Turkey: Entrenchment of low rates spells trouble for the lira
Tellimer Research
14 April 2022
Published byTellimer Research

The Turkish central bank (CBRT) held its one-week repo rate at 14% today, in line with the expectations of all 17 analysts surveyed by Bloomberg. The decision further entrenches the CBRT’s misguided view that rate hikes are not necessary to tame inflation, which rose from 54% to 61% yoy in March (and from 4.8% to 5.5% mom). This pushed the real policy rate to -47%, by far the lowest in our sample of 66 emerging and frontier markets (the next lowest is Sri Lanka, at -11%, and the median is -2.6%).

Real policy rate

The statement continues to blame inflation on commodity prices and “temporary effects of pricing formations that are not supported by economic fundamentals,” and expects the disinflation process to start soon on the back of previous 'lira-isation' measures and base effects. However, with core inflation running at 48% yoy and 4.4% mom in March, and base effects not likely to exert a large impact until later in the year, upward pressures are broad-based and show no signs of moderating.

Despite the eye-watering rise in inflation, President Erdogan (and, by extension, the key policymakers at the Treasury and CBRT) is seemingly only becoming further entrenched in his resistance to rate hikes. Indeed, Finance Minister Nebati has been a vocal proponent of the current policy stance, saying recently that, while inflation above 60% is “a problem”, it is expected to fall to “reasonable levels” by year-end and that Turkey has been “released from the grip of interest rates".

This contrasts with the CBRT’s latest survey of market participants, which shows expected inflation of 46% by year-end and 28% a year from now (largely on base effects). Against this backdrop, rate hikes are urgently needed to tame inflation, prevent a more permanent anchoring of expectations in the double digits, and keep the lira from depreciating further (it is down 9% ytd, the seventh-worst among currencies tracked by Bloomberg).

Instead, the CBRT has continued to focus on its lira-isation strategy and other alternative measures to support the lira, including raising the threshold for conversion of export proceeds into liras from 25% to 40%, extending corporate tax breaks for companies that convert their FX to liras, and at least US$3bn of FX sales by state banks so far this month (adding to US$20bn of CBRT intervention in December, according to Goldman Sachs).
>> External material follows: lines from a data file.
r2SCAN and r2SCAN+rVV10 run on La2GeI2 in R-3m finished: electronic permittivity = 10.6, ionic permittivity = 15.1, refractive index = 3.25, birefringence = 1.300, reflectance below the gap = 0.281, electronic polarisability = 34.1 Å³ per formula unit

Simulation summary

Sc₆GeSe₂S₃ [C2/m], Lu(Sc) (site 2 of 2), 1 in 18 by SevenNet-l3i5 (machine-learned potential) → substitution energy E_sub -0.07 eV
Nb6WIr [Amm2], Ti substituting for Nb (site 1 of 4), 1 in 24 by r2SCAN meta-GGA → substitution energy E_sub 0.15 eV
Au₄Sn₃ [I4̄3d], Sb(Sn), 1 in 12 by rev-vdW-DF2 (remark: doubtful: it includes the strain energy of another functional's geometry) → substitution energy E_sub 0.32 eV
Ti2W [P-3m1], Ta substituting for Ti, 1 in 36 by TM (remark: doubtful: it includes the strain energy of another functional's geometry) → substitution energy E_sub -0.11 eV
Pd₃NiSi₄ [Pm], Ga(Si) (site 2 of 4), 1 in 16 by r2SCAN meta-GGA → substitution energy E_sub -0.35 eV
calcium-intercalated graphite (CaC₆), La(Ca), 1 in 8 by SevenNet-0 (machine-learned potential) → substitution energy E_sub 0.18 eV
CuAl₆ [I4/mmm], Ag(Cu), 1 in 5 by SOGGA11 → substitution energy E_sub 0.39 eV
In₃S₄ [I4₁/amd], Na(In) (6-fold site), 1 in 12 by r2SCAN meta-GGA (remark: doubtful: it includes the strain energy of another functional's geometry) → substitution energy E_sub -2.47 eV
Al₄NP₃ [Amm2], Zn(Al) (next to 4 P), 1 in 24 by DFT-LDA (remark: doubtful: it includes the strain energy of another functional's geometry) → substitution energy E_sub 1.50 eV
CaTi₂O₄ [Cmcm], Pb(Ti), 1 in 12 by DFT (PBEsol) → substitution energy E_sub 5.73 eV
RuSn₂ [I4/mcm], Mn(Ru), 1 in 8 by r2SCAN meta-GGA → substitution energy E_sub -0.15 eV
zinc-blende GaAs [F4̄3m], Te(Ga), 1 in 27 by r2SCAN+D3(BJ) (remark: doubtful) → substitution energy E_sub 3.80 eV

Calculated properties

Crystal, Space group, Functional, Cell volume per atom [Å3/atom], experiment
CoHf4N2, "Cmcm, no. 63", r2SCAN meta-GGA, 14.4, -
Cs2HPO3, Pnma, r2SCAN meta-GGA, 20.9, -
Sc4GeBiTe2, "P2/m, no. 10", r²SCAN+rVV10, 24.6, -
La3AgGa2, P4/mmm, r2SCAN meta-GGA, 27.1, -
Mn2NiTe4, "Fd-3m, no. 227", r2SCAN meta-GGA, 25.1, -
Sn4InCa, "Cmmm, no. 65", r2SCAN meta-GGA, 27.3, -
VSnSe2, "R-3m, no. 166", r2SCAN meta-GGA, 23.4, -
La2Ni4PdP3, P-4m2, r2SCAN meta-GGA, 15.8, -
nickel digermanide, "C2/m, no. 12", r2SCAN meta-GGA, 15.0, -
AmGeO, "R-3m, no. 166", r2SCAN meta-GGA, 18.8, -
RuLaGeSi, "P2_1/m, no. 11", r2SCAN meta-GGA, 19.7, -
La4Ge5Si2, P2/m, r2SCAN meta-GGA, 23.9, -
BiGa2Y, "P4/mmm, no. 123", r2SCAN meta-GGA, 23.1, -
CuNa2P4O12, "C2/c, no. 15", r²SCAN+U, 12.8, volume = 12.63 Å³/atom (diffraction)
C14H8N4S2, P21/c, r²SCAN+rVV10, 10.5, -
RhNb6Ta5, "Cmmm, no. 65", r2SCAN meta-GGA, 17.6, -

Calculated properties

GeS2 (I-42d, #122), bismuth-for-sulfur substitution, 1 in every 20 substituted
functional: r2SCAN+D3(BJ)
net spin magnetic moment per cell: 1 μ_B
maximum atom-resolved spin moment: 0.352 μ_B

CoLi6O4 (P42/nmc, #137), manganese-for-lithium substitution (site 2 of 2), 8.33% Mn-doped
functional: TASK
net spin magnetic moment per cell: 10 μ_B
maximum atom-resolved spin moment: 4.252 μ_B

(100) HfS4Sr2 surface (Pbam, #55), 18.2 Å thick film
functional: r2SCAN+SOC
remark: doubtful: it includes the strain energy of another functional's geometry
surface energy σ: 0.9 J/m²

Al3B5P5As3 (P3m1), Se substituting for P (site 1 of 5), 1 in 15
functional: DFT (LDA)
remark: doubtful: it includes the strain energy of another functional's geometry
energy of substitution: 1.3 eV

F6Rb2Zr (P-3m1, #164), chlorine-for-fluorine substitution, 1 in every 18 substituted
functional: r2SCAN+rVV10
remark: doubtful: it includes the strain energy of another functional's geometry
energy of substitution: 2.4 eV

TiSiGe (Fdd2), (010) surface, 6.5 Å film
functional: WC
WF: 3.8 eV

AlCa2Sr (P4/mmm, #123)
functional: DFT-PBEsol
theoretical band gap Eg: 0.0 eV

(001) CsI5Tl4 surface (Immm, #71), 12.5 Å thick film
functional: DFT-PBEsol
electron affinity: 2.7 eV

C4Ti2VW (P-1, #2), molybdenum-for-tungsten substitution, 1 in every 4 substituted
functional: DFT-PBEsol
density of states within about 0.4 eV of the Fermi energy: 0.373 states/eV per atom

(010) CaIn4MgNi2 surface (Amm2, #38), 8.4 Å thick film
functional: DFT-r2SCAN
WF: 3.9 eV

NiScTi (P-62m, #189)
functional: DFT-HSE06
remark: doubtful: it includes the strain energy of another functional's geometry
formation energy from the elements: -0.3 eV per atom

(0001) Ni2RhSc4 surface (R-3m, #166), 7.2 Å thick film
functional: DFT-HSE06
remark: doubtful: it includes the strain energy of another functional's geometry
surface energy σ: 1.0 J/m²

Cu3La2MgZn4 (P-4m2, #115), neutral copper-on-magnesium antisite, 40-atom simulation cell, with respect to the elemental phases
functional: DFT-PBEsol
E_form: 0.2 eV

Cl3CuRb (I4/mmm, #139)
functional: DFT-r2SCAN
theoretical E_gap (HOMO-LUMO): 0.000 eV

MoRh2Al (P4/mmm), (110) surface, 7.9 Å film
functional: DFT-r2SCAN
WF: 4.7 eV

GaO5SrTa (C2/c, #15)
functional: mBJ
electron effective mass: 1.01 m0

Ta2Ni9Al (P4/mmm)
functional: DFT-PBEsol
density of states within about 0.4 eV of the Fermi energy: 0.833 states/eV per atom

(110) GeLaNi2Sb surface (P4/nmm, #129), 4.3 Å thick film
functional: PBEsol+DMFT
theoretical band gap Eg: 0.0 eV

Ag2RaSe4Si (I222, #23)
functional: PET-MAD-S 1.6 (machine-learned potential)
remark: doubtful: it relaxed to a cell whose proportions differ from the given one's by over 8%
lowest optical phonon frequency at Γ (imaginary shown as negative): 35.18 1/cm

CsNa2H2F (Immm), (010) surface, 9.2 Å film
functional: DFT-HSE06
ionization potential (IP): 4.5 eV

Mg4PdPt2Zn (C2/m, #12)
functional: DFT-r2SCAN
density of states within about 0.4 eV of the Fermi energy: 0.319 states/eV per atom

Sr2SbBr (I41/amd), (101) surface, 17.5 Å film
functional: DFT-r2SCAN
surface energy σ: 0.4 J/m²

Al3Ga8 (C2/m, #12)
functional: r2SCAN+SOC
density of states within about 0.4 eV of the Fermi energy: 0.349 states/eV per atom

Co3Ni3RuZn (Fmm2, #42)
functional: DFT-PBEsol
formation energy from the elements: 0.0 eV per atom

DFT results

AlBAs2(11-20) surface (space group No. 160), 9.2 Å slab by r2SCAN (remark: doubtful: it includes the strain energy of another functional's geometry) => γ_surf 0.66 J m⁻²
L12 MnPt3(111) surface, 6.7 Å slab by PBEsol => γ_surf 2.04 J m⁻²
zirconium carbosulfide MAX phase(11-20) surface, 5.1 Å slab by PBEsol => γ_surf 2.43 J m⁻²
ordered YSc0.5In0.5N2(100) surface (space group No. 139), 7.2 Å slab by LDA (remark: doubtful: it includes the strain energy of another functional's geometry) => γ_surf 1.25 J m⁻²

The question now is, what would it take for the CBRT to reverse its flawed policy stance and hike rates? Based on its sanguine inflation forecasts, it is likely that only a bona fide lira crisis would prompt it to reverse course. However, the key pain point is anyone’s guess (the lira has depreciated at an annualised rate of 35% so far this year, potentially enough to prompt a shift if sustained, but not necessarily).

Further, sustained depreciation of this magnitude could force the CBRT to make good on its promise to offset FX losses on the growing pile of FX-protected lira deposits (which have reached TRY695bn, or US$48bn), which could trigger a vicious cycle of inflation and currency depreciation as the CBRT is forced to print money and/or the Treasury is forced to expand its deficit to meet its promises.  

Without a significant re-thinking of the CBRT’s policy framework, inflation will remain painfully high and the lira under threat. Unfortunately, there are as yet no signs that this desperately needed shift is underway, and it is likely that another currency crisis will be necessary to trigger it. Against this backdrop, we retain our Sell recommendation on TRY and local government debt.